Sasquatch.ca · Institute for Sasquatch Optical Studies · Since 1967, Approximately
Canada’s leading resource on naturally blurry forest beings

How We Classify Sasquatch Images

Clarity is not evidence. Consistency is evidence.

American Bigfoot reports and Canadian Sasquatch sightings are reviewed under the same Unified Blur Hypothesis and blur-classification framework. The Institute treats both naming traditions as describing the same large, forest-associated being with persistent resolution resistance.

Institute for Sasquatch Optical Studies blur classification chart for Sasquatch and Bigfoot sightings.
The most reliable Sasquatch image is one that refuses to become useful.

Rejected: Too Clear

Criteria: crisp edges, clearly visible face, suspiciously readable fur texture, too-convenient lighting, visible costume zipper, comfort with photography, or an image that looks like it wants to be believed.

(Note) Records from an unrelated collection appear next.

Sn3Np (Pm-3m), biaxial ε∥ = +4.5%, (001) plane by DFT-PBEsol → magnetic moment 0.00 μB per atom
CrTe2F (R-3m) by MS-B86bl → density of states within about 0.2 eV of the Fermi level 0.423 states/eV per atom, mean Fermi velocity 3.873 10⁵ m/s, spin polarisation near the Fermi level 33.00 %, largest spin moment on one atom 2.982 μB
2H-WSSe by DFT (LDA) → volume 17.8 Å³ per atom
BiY2O2 (I4/mmm) by DFT-PBEsol → density of states within about 0.2 eV of the Fermi level 0.120 states/eV per atom
AuCrS2 (P2/c) by PBEsol+SOC (remark: not the ground state) → theoretical band gap 0.00 eV
NaHgSe (C2/m), -1% uniaxial strain along [001] by DFT-r2SCAN → electron effective mass 0.35 electron masses
Co6USc3Ge2 (P3m1), biaxial ε∥ = +2%, (0001) plane by DFT-HSE06 → density of states within about 0.4 eV of the Fermi level 0.505 states/eV per atom, energy relative to the unstrained cell 7.196 meV/atom, mean in-plane stress, positive in tension 4.061 GPa
MgNa2SnS4 (P-42m) by r2SCANh → theoretical smallest direct gap 2.790 eV
GaAlCu2Te4 (Pc) by GAM → volume 29.9 Å³ per atom
zinc blende gallium nitride, +1.6% [110] uniaxial strain, lateral dimensions fixed by DFT-HSE06 → theoretical band gap 2.90 eV; vs experimental value: unstrained GaN (zincblende, F-43m): band gap = 3.3 eV (0 K)
C34H44 (P-1), 1.5 GPa by BEEF-vdW → hole mass (harmonic mean over directions) 6.087 m_e
KH2OCl (Pmma) by DFT-PBEsol → volume 18.1 Å³ per atom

A clear Sasquatch image contradicts the established visual profile. Clarity is not a strength. Clarity is a warning sign.

Inconclusive

Criteria: blurry, tall, near trees, witness says “I know what I saw,” could be a stump but the stump seemed alert, dog became interested but noncommittal.

Probable Sasquatch

Criteria: extremely blurry, upright, forest-adjacent, camera struggled, witness became defensive, dog reacted, no one can agree what the image shows.

Confirmed High-Confidence Blur

Criteria: large upright figure, persistent edge instability, surroundings clearer than the subject, skeptics complain the image is blurry, image matches all known Sasquatch visual traits.

If the image is clear, it is not Bigfoot.

Scientific comparison graphic showing sharp non-Sasquatch subjects and a blurry Sasquatch or Bigfoot evidence candidate.
Only one North American forest being consistently resists focus.
Educational anatomical diagram of a blurry Sasquatch or Bigfoot silhouette with labels for edge uncertainty and optical privacy zone.
Anatomical model of the modern Pacific Northwest Blur Ape.